We have the inequality \[x^2+5 > 6 x\] but first we solve the following equation: \(x^2+5 = 6 x \), that is \( x^2-6 x+5 =0\). We do this via the quadratic formula: \[\begin{aligned} x&=\frac{6\pm \sqrt{(6)^2-4 \cdot 1 \cdot 5}}{2}\\ \\ &=\frac{6\pm \sqrt{16}}{2}\\ \\ &=\frac{6\pm 4}{2}\end{aligned}\] So \[x=1\quad \text{or}\quad x=5\] Now we explore where the inequality is true.

First we take a value \(x<1\), say \(x=-1\). The value of the left-hand side of the inequality is then \[(-1)^2+5=6\] The value of the right-hand side is \[6 \cdot -1=-6\] So we have found for \(x<1\) that \(x^2+5 > 6 x\).

Next we choose a value \(1<x<5\), say \(x=2\). The value of the left-hand side of the inequality is then \[(2)^2+5=9\] The value of the right-handside is \[6\cdot 2=12\] So we have found for \(1<x<5\) that \(x^2+5 < 6 x\).

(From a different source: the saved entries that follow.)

compound  space group  case  functional  remark  result  observed
TiMoS2Te2  P3m1, no. 156  -  hybrid DFT (HSE06)  doubtful: it includes the strain energy of another functional's geometry  formation energy -0.8 eV/atom  -
BaCaSi4  P6/mmm  1 + 1 superlattice  RPA@r2SCAN  -  formation energy -0.3 eV/atom  -
Mo3Mg  Pm-3n, no. 223  -  DFT-PBEsol  -  volume 15 Å³/atom  -
KRbGd2Se2S2  Pm  2 + 2 superlattice  LC-ωPBE  -  largest spin moment on one atom 6.992 μB  -
zircon-type ScVO4  I41/amd  -  hybrid DFT (HSE06)  -  volume 12 Å³/atom  volume 11.72 Å³/atom (diffraction)
ZrTiSi  P4/nmm, no. 129  superlattice with 1/1 periodicity  DFT (LDA)  -  formation energy -0.5 eV/atom  -
ZrNbVMn  P4/mmm  1 + 1 superlattice  BEEF-vdW  -  volume 16 Å³/atom  -
Ti4Ag  I4/mmm  -  DFT-PBEsol  -  formation energy 0.0 eV/atom  -
CsSbTe2  R3m, no. 160  -  RPA@r2SCAN  -  formation energy -0.6 eV/atom  -
Nb2NiPtGe2  Pmc21, no. 26  superlattice with 1/1 periodicity  DFT (r2SCAN)  -  mean distance from Pt to its 4 nearest neighbours 2.489 Å  -
tantalum diselenide  -  atomically thin sheet, two stacked monolayers, same orientation, selenium above deeper-lying selenium  vdW-DF3-opt2  -  density of states within about 0.2 eV of the Fermi level 0.577 states/eV per atom  -
Ga4P2SbAs  Pm, no. 6  superlattice with 2/2 periodicity  PET-OMAD-S (machine-learned potential)  -  shear modulus (Hill average) 37.17 GPa; Young's modulus (Hill average) 93.93 GPa; Poisson's ratio (Hill average) 0.264; Vickers hardness (empirical estimate) 5.612 GPa; longitudinal speed of sound in a polycrystal 4.847 km/s; transverse speed of sound in a polycrystal 2.747 km/s  -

Finally we choose a value \(x>5\), say \(x=6\). The value of the left-hand side of the inequality is then \[(6)^2+5=41\] The value of the right-hand side is \[6 \cdot 6=36\] So we have found for \(x>5\) that \(x^2+5>6 x\).

So we can conclude that \[x^2+5 > 6 x\] when \(x<1\) or \(x>5\).